**TRY IT**
Look through the entries below and count the lines with the word "found" in them; give only the number.

[Collected data entries]
■ ■ ■ ■

Values from experiment

Researchers measured LiIrF6 (R-3, powder, 299 K) and found that its unit cell is a = 5.061 Å, c = 13.626 Å.

Researchers measured C14H18CoN2O5 (P1, 296 K) and found that its unit cell is 10.40 Å³ per atom.

Researchers measured TaNbVCrSe8 (P-3m1) and found that its unit cell is a = 3.484 Å, c = 6.107 Å.

When Zn0.99Ga0.01O (P63mc, doped, wurtzite) is measured, the unit cell is c = 5.206 Å.

Researchers measured GdCrO3 (Pnma, powder) and found that its unit cell is a = 5.526 Å, b = 7.606 Å, c = 5.314 Å.

When Pb3Fe2WO9 (Pm-3m, powder, cubic perovskite, simple subcell, 295 K) is measured, the unit cell is a = 3.979 Å.

When Zr2TiAl (Fm-3m) is measured, the unit cell is a = 6.842 Å.

When C6H4F6IN (P-1, 90 K) is measured, the unit cell is 12.85 Å³ per atom.

Researchers measured C3H6O3N2 (P21/c, 30 K) and found that its unit cell is 9.60 Å³ per atom.

When MgU2Cr2O23 (Cmcm, 296 K) is measured, the unit cell is a = 7.17 Å, b = 19.018 Å, c = 16.588 Å, 20.19 Å³ per atom.

When SnPd3 (Pm-3m) is measured, the unit cell is a = 3.967 Å, 15.61 Å³ per atom.

When WSi2 (I4/mmm, alpha, tetragonal MoSi2-type, 100 K) is measured, the unit cell is a = 3.213 Å, c = 7.83 Å.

■ ■ ■ ■

**EXERCISE OUTPUT**
5